When you want to explore an idea, take a break, or change direction in life – do you ask others for permission? Are you someone who will consider options and make a decision based on your values and resources, or do you tend to set aside your own priorities and sacrifice your health, sanity, or integrity to please others?
A broad definition of ‘permission’ is consent, authorization, an ‘ok’ – basically, approval from others. Permission can be appropriate and useful in many circumstances; however, a pattern of repeated sacrifices to one’s health and well-being can be harmful, including when practiced as self-loathing. Habits of trying to ‘keep up with the Joneses’, feed someone else’s ego, or serve someone else’s values damage one’s mental, emotional, spiritual, and physical well-being.
Steps to practice in giving yourself permission:
- Take time to really evaluate your core values.
- Pay attention to (and maybe change) the language you use with yourself.
- Learn more about setting healthy boundaries: Talk to a qualified coach or counselor.
- Remember to consider the context in which you and others behave – we all have a story.
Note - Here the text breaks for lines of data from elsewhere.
DFT results

With rev-vdW-DF2//r²SCAN+rVV10, we obtain for the reaction RuCp2 → C10H9Ru* + H* (by C-H scission; RuCp2 = bis(cyclopentadienyl)ruthenium) at a full inhibitor layer of ethanol (bound by EtOH → C2H5O* + ½ H2; 4.7 per nm²), less one molecule per cell, on clean copper (111) surface (in-plane cell area 1.48 nm²) (remark: not checked against measurements; an unconfirmed saddle; the inhibitors move aside, over an unknown barrier) a saddle-point energy relative to the isolated reactants of 1.25 eV, an E_a from the adsorbed state of 1.73 eV and a TS energy on the inhibited surface relative to that on the uninhibited surface, each at its best site of 0.79 eV.

Calculations on the first transition state in the aqueous cleavage of the Si-N bond of Si(OH)3-NH2 (a cluster model of silicon nitride) by water (helped by ethylenediamine) (3 further explicit waters, etchant at 1 mol/L, associative path; at this point: Si-O forms and H transfer) with B3LYP-D4/C-PCM yield an internuclear distance of the scissile Si–N bond to the leaving group of 1.917 Å, a magnitude of the imaginary vibrational frequency of 168 cm-1, a bond-forming Si–O distance of 2.265 Å and an angle between the incoming and leaving groups at the reaction center of 172 degrees.

Calculations on the reaction Ru(dmbd)(CO)3 → Ru(dmbd)(CO)2* + CO* (Ru(dmbd)(CO)3 = tricarbonyl(2,3-dimethylbutadiene)ruthenium) at a full inhibitor layer of pyridine (bound by pyridine → pyridine*; 2.5 per nm²) on clean ruthenium (0001) surface (in-plane cell area 1.57 nm², pressure of the gas 10 Pa) with transition-state theory on r²SCAN+rVV10 (remark: not checked against measurements; from a constrained structure, not a true saddle; other bonds change too; the inhibitors move aside, over an unknown barrier; the rate leaves out the wait in a deeper state, so may be far too fast; the top may be a constrained point on the way into the layer; with estimated vibrations) yield a log₁₀ of the net reaction rate per surface site (s⁻¹) at 150 °C, side reactions ignored of -17.6, a log₁₀ of the net reaction rate per surface site (s⁻¹) at 250 °C, side reactions ignored of -14.8 and a log₁₀ of the net reaction rate per surface site (s⁻¹) at 350 °C, side reactions ignored of -12.8.

With PBEsol ΔSCF on r²SCAN geometries, we obtain for a Si-on-Hf antisite (Si_Hf) in hafnon (HfSiO4) (charge 0, atom: Si with 5 O at 1.77 to 1.89 Å and 1 Si at 2.57 Å, part of the defect) (remark: such values missed their lab check; the frozen core may make Si's shifts 10 to 20% too large) a Si 2p core-level shift relative to the perfect crystal of 2.30 eV.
Simulation summary

compound; symmetry; system; functional; remark; result
YInSSe2; -; Ca substituting for Y in a sheet, 14.3% Ca; GGA-PBEsol; doubtful; workfunction 7.18 eV
BaCuB2O5; C2; neutral H interstitial, 27-atom cell, from the pure elements; optB88-vdW; doubtful: it includes the strain energy of another functional's geometry; defect formation enthalpy ΔH_f -0.55 eV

- Are you a human? Human’s make mistakes. Humans change their minds.
- Consider the Higher Principles of Gratitude, Acceptance, Compassion, Meaning, and Forgiveness.
The tough stuff can also be the most meaningful, the most healing. These practices include setting and keeping boundaries; showing compassion for self and others; and adapting to circumstances while maintaining integrity. I “dare” you to give yourself permission: to take an extra moment of quiet time, to step away from your work station for lunch, to read a book simply for fun. Best wishes!